Colin, I really love this post - it is so delicately sensitive. I got goosebumps reading it.

Just wondering - why is part time parenting not an option for you? For me, I don't even get involved with the parenting but that suits my lifestyle well. Sam and I are barely mature enough to look after ourselves, let alone someone else.

The good thing is - we can see the babies whenever we want and the girls want us to be part of the babies' lives.

I know different models work for different people but is a paradigm shift likely on the horizon?

Cahill's Rest said...

Thanks Sunshine for your lovely comments! Yes I must admit I've been reading your experiences with Fatherhood and I think you've been very lucky with the girls. It certainly has made me more open to the possibility. I've had two mates in Sydney whose experiences haven't been as positive...which I guess has marked me slightly. I guess I would always be worried that I'd want more of my son or daughter than be could be given in such a siutation. We should talk about it one day!

T said...

Interesting post Colin: I am kind with Sunshine : most Dad's have to work so long in hours they are only 'part time Dad's' in any event and given so many str8 marriages fail the parntns often live spearately : so if you had kids some how it would not actually be all that different to many other family's lives.

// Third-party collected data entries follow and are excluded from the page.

formula & symmetry & case & lab value & functional & V/N [Å3/atom] \\
\hline
Y$_3$ScAl$_4$O$_{12}$ & Pm & - & - & PBEsol & 9.9 \\
FeCo$_3$Ni$_2$ & Cmmm & - & - & PBEsol & 10.6 \\
Cs2KHS2O8 & C2/m & - & - & r2SCAN+D3(BJ)-ATM & 16.6 \\
ordered CuGa$_{0.5}$Al$_{0.5}$Se$_2$ & Aem2 & under biaxial strain of +1.2% in the (001) plane & - & SG4 & 21.6 \\
WAl$_8$ & I4/mmm & under biaxial strain of -1% in the (001) plane & - & LDA & 15.2 \\
Ta$_4$Mo$_3$ & C2/m & - & - & EAM (force field) & 16.9 \\
Pd$_2$AuGa & P4$_2$/mmc & - & - & PBEsol & 15.1 \\
Ti$_2$Ta$_3$V$_3$ & Immm & under an applied pressure of 5 GPa & - & r2SCAN & 15.6 \\
chalcopyrite CuBSe2 & I-42d & - & - & r2SCAN+D3(BJ)-ATM+SOC & 16.7 \\
ordered Li$_2$Si$_{0.5}$Ge$_{0.5}$S$_3$ & P1 & - & - & AM05 & 20.1 \\
Zr$_2$WTi$_2$C$_5$ & R-3m & - & - & CHGNet 0.3.0 (machine-learned potential) & 11.4 \\
Al3B2Sb5 & I-4m2 & -1.5% biaxial strain in the (001) plane & - & PBEsol & 24.0 \\
Ta$_2$Sn & I4/mmm & - & - & PET-OMat-S (machine-learned potential) & 19.3 \\
Ca$_2$ZnSb$_2$ & C2/m & under biaxial strain of +2% in the (010) plane & - & PBEsol & 27.0 \\
C$_{14}$H$_{10}$N$_4$S$_4$ & P-1 & under an applied pressure of 1 GPa & - & r2SCAN+D3(BJ) & 10.3 \\
YbI2 & Pnnm & - & - & HSE06 & 41.2 \\
C$_2$Si$_3$ & Imma & under an applied pressure of 4.5 GPa & - & PET-MAD-S 1.6 (machine-learned potential) & 11.7 \\
Ta$_5$Cr$_2$ & R-3m & - & - & optPBE-vdW & 16.4 \\
PtCu$_3$Al$_4$ & P4/mmm & - & - & PBEsol & 13.3 \\
In$_6$AlP$_5$Sb$_2$ & R3m & - & - & MS-B86bl & 27.9 \\
ordered Ta$_{0.5}$Nb$_{0.5}$I$_3$Br & C2 & uniaxially strained by -1.5% along [010] & - & HSE06+D3 & 35.7 \\
Ag2TlNbO4 & I-42m & - & - & MS-PBEl & 17.5 \\
cesium hexafluoroaluminate & I4/mmm & - & Cs3AlF6 (Fm-3m): volume 20.26 Å³/atom (diffraction) & vdW-DF-cx & 19.7 \\
Y3Sb2Te & P-3m1 & - & - & MACE-MPA-0 (machine-learned potential) & 29.9 \\
OsCl4 & Cmmm & +1% biaxial strain in the (001) plane & - & rev-vdW-DF2 & 23.6 \\
TiCo$_2$Al$_5$ & I4/mmm & - & - & r2SCAN & 13.5 \\
Ag$_4$TeO$_4$S & P2$_1$3 & under an applied pressure of 5 GPa & - & PBEsol & 14.9 \\
Ca$_3$Hg$_3$As$_2$Sb & P-62m & - & - & PBEsol & 24.8 \\
MgCd$_3$Zn$_2$Se$_6$ & Cm & - & - & r2SCAN & 26.3 \\
Fe$_4$Co$_3$Ni & Pmmm & - & - & GAM & 11.8 \\
Y3MnFeSb3O14 & R-3m & - & - & r2SCAN & 12.3 \\
Al$_4$B$_3$Sb$_3$As$_4$ & R3m & - & - & PBEsol & 21.1 \\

My 2 teenagers want to see less of me not more !!

Certainly your reflections about life and ageing indicate a restlessness.

Sunshine said...

Fair enough. And yes, I'm more than happy to catch up and share our experience when you pop up to Brisbane next. Take care, Colin. :)

Anonymous said...

This sounds like a post I could have on my blog and just about everything you stated is the same. My oldest brother is also gay and the middle brother only had two daughters; so no carrying on of the family name.

Yours truly DOES live down the street from Mom and Dad and when I first moved here (7 years ago), it felt good and bad. Good that I was back where EVERYBODY knows your name and bad because EVERYBODY knows my name. It was good because if there were home problems, Dad was the one who could give the perfect DIY advice. But I also give up my privacy when Mom or Dad or both stop by unannounced.

But the worst thing that I came to realization, that you speak of as well, is that there is this mortality that is only a decade or less away. And I think that living so close to Mom and Dad and doing things with them on a regular basis has not allowed me to wane my feelings for them. My older brothers have lived away from home since college and the emotional "bond" that they each have with my parents is not as strong (I believe) as it is with me. So I am fearing going through terrible sorrow at their death. Whereas the older brothers haven't had as close a relationship for the last 20-25 years. Such is life. And the Catholic guilt is ALWAYS there.